A frenetic explosion of colour, texture and line, Cannibal Eyes captures the high-octane painterly drama that defines Eddie Martinez’s practice. Raw swathes of red, orange, yellow, green and blue collide with muted tones of grey and white, splashed, dripped and smeared across the picture plane. Thinned passages of colour intermingle with rich strands of impasto, creating a complex illusion of depth. Rough black lines loop and swirl across the canvas in calligraphic ecstasy, articulating a series of indistinguishable forms that seem to peer through the furor like the titular ‘eyes’. Collaging oil and spray paint with found materials including wrappers and packets, Martinez combines the urban language of graffiti with influences drawn from Abstract Expressionism, Surrealism and CoBrA. Coming to prominence in the mid-2000s, he has received critical acclaim for his ability to merge art-historical allusion with impulsive painterly intuition, creating bold abstract topographies that feel almost alive. ‘It’s sort of like a boxing ring’, he says of his approach; ‘… it’s a very physical process’ (E. Martinez, quoted at Artnet News, 27 December 2018). Executed in 2014, the present work alludes to this sense of internal combat: the artist destroys and creates in equal measure, creating a surface that appears to ‘cannibalise’ its own making. Widely celebrated over the last decade, Martinez was recently the subject of a major exhibition at the Yuz Museum, Shanghai – his first solo show in mainland China – until January 2020.

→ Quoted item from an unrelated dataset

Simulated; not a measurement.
{"formula": "CoRhGe2", "space_group": "Pmc2_1", "property": "orbital make-up of the electronic states", "method": {"name": "r²SCAN, with Löwdin's projections of the states", "program": "our DFT code", "known_error": "In our tests on 61 crystals, our DFT code and VASP agreed within 0.05 eV on a centre and 1 point on a share nine times in ten, but another choice of orbitals often changes a share by 10 to 60% of itself, and typically moves a centre by 0.1 eV, or by 0.3 for an early metal's d and 0.7 for a metal's p."}, "notes": ["Our DFT code projects the states on free atoms' orbitals, made orthogonal by Löwdin's method, and our own script averages over energy, so counts and shares are approximate.", "A shell's centre is the mean energy of the middle 80% of its filled states, over all its element's atoms, and its marks are the means around their 10% and 90% points. Its count includes its share of the bonds, so a formally empty shell has one too.", "Energies are from the Fermi level, and states are counted down to −12 eV, or −17 for Ge 4s and Ge 4p. A shell may have gaps between its marks, so its centre is a mean and needn't be a level. Weight in a distant band can pull a mark far out, and the centre too.", "Densities of states are of both spins, and are converged to about 5%, except beside narrow peaks and in dips. Those at the Fermi level are averaged over about 0.1 eV, so beside a steep edge they take in its tail.", "The rest of the states lies in shells that aren't named, such as most elements' outer s, or in no orbital, as between the atoms. Most metals' empty p shells aren't projected on, so their neighbours' counts and shares take in part of that weight.", "The remaining notes are on the crystal's structure and ground state.", "r²SCAN puts the magnetic metals Cr, Fe and Co too low in energy beside many of their compounds, so one that has been made can seem unstable, most of all where that element is among its competing phases.", "r²SCAN can give a metal moments that are too large, or that the real one lacks, and can choose the wrong order."], "values": {"filled_shells": {"Co 3d": {"electrons_per_atom": 7.9, "centre_eV": -2.1, "lower_mark_eV": -4.0, "upper_mark_eV": -0.8}, "Rh 4d": {"electrons_per_atom": 8.3, "centre_eV": -3.03, "lower_mark_eV": -5.6, "upper_mark_eV": -1.2}, "Ge 4s": {"electrons_per_atom": 1.4, "centre_eV": -9.14, "lower_mark_eV": -11.7, "upper_mark_eV": -4.1}, "Ge 4p": {"electrons_per_atom": 2.7, "centre_eV": -4.0, "lower_mark_eV": -8.1, "upper_mark_eV": -1.3}}, "states_at_the_fermi_level_per_eV_per_atom": 0.24, "mean_states_per_eV_per_atom_in_ranges_from_the_fermi_level": {"−1.5 to 0 eV": 0.8, "−0.3 to 0 eV": 0.31, "0 to 0.3 eV": 0.38, "0 to 1.5 eV": 0.39}, "shares_at_the_fermi_level_percent": {"Rh 4d": 43, "Co 3d": 30, "Ge 4p": 19, "Ge 4s": 3, "the rest": 4}, "states_at_the_fermi_level_per_eV_per_atom_of_its_element": {"Co 3d": 0.29, "Rh 4d": 0.42, "Ge 4s": 0.016, "Ge 4p": 0.094}}, "structure": {"cell": {"a": 3.159, "b": 6.344, "c": 5.602}, "sites": [["Co", "2a", 0, 0.0449, 0], ["Rh", "2b", 0.5, 0.4452, 0.0042], ["Ge", "2a", 0, 0.3009, 0.3118], ["Ge", "2b", 0.5, 0.1759, 0.6971]], "relaxed_in": "r²SCAN", "starting_structure": "a calculated one from the Open Quantum Materials Database"}, "ground_state": {"method": "r²SCAN", "program": "our DFT code", "energy_above_hull_meV_per_atom": 25, "magnetic_order": "antiferromagnetic"}, "notes_on_the_results": {"notes": ["Within 1.5 eV of the Fermi level the density of states, per eV and atom and averaged over about 0.1 eV, is highest (1.46) at −1.30 eV. Within 1.5 eV of the Fermi level it is lowest (0.22) at −0.05 eV."]}, "run_times": {"this_property": ["Our DFT code, r²SCAN single point with density of states (16 atoms, 231 k-points, 1,512-point k-mesh for the density of states, spin-polarised): 2.6 min on 16 vCPUs (AMD EPYC)."]}}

Born in Connecticut in 1977, and now based in Brooklyn, Martinez credits history as his mentor. Abstract Expressionism was a primary influence: ‘not just the men, but the women too’, he explains (E. Martinez, quoted in K. Tiernan, ‘Eddie Martinez: “I just want people to interpret the work how they want”’, Studio International, 20 April 2014). Asger Jorn became an important source of inspiration after the artist encountered his work in Denmark’s Louisiana Museum, where he instantly fell in love with the vitality of his brushwork. Popular and street culture, too, offered wellsprings of visual stimulation: ‘I learned a massive amount from graffiti that I’ve taken into the studio’, he explains, ‘in terms of scale and how to make large marks and how to take a small drawing and make it large’ (E. Martinez, quoted at Artnet News, ibid.). Indeed, Martinez is celebrated as a draughtsman as much as a painter, and the two media merge organically in his work. His interests in sculpture, meanwhile, are evident in his three-dimensional approach to the picture plane, which quivers with layers of found ephemera: elsewhere, he has used thumb tacks, baby wipes and rubber hoses. The restless dynamism with which Martinez navigates, mutilates and amputates his resources – both material and historical – is written into the very fabric of the canvas. In Cannible Eyes, the result is both virtuosic and visceral, bristling with raw, primal energy.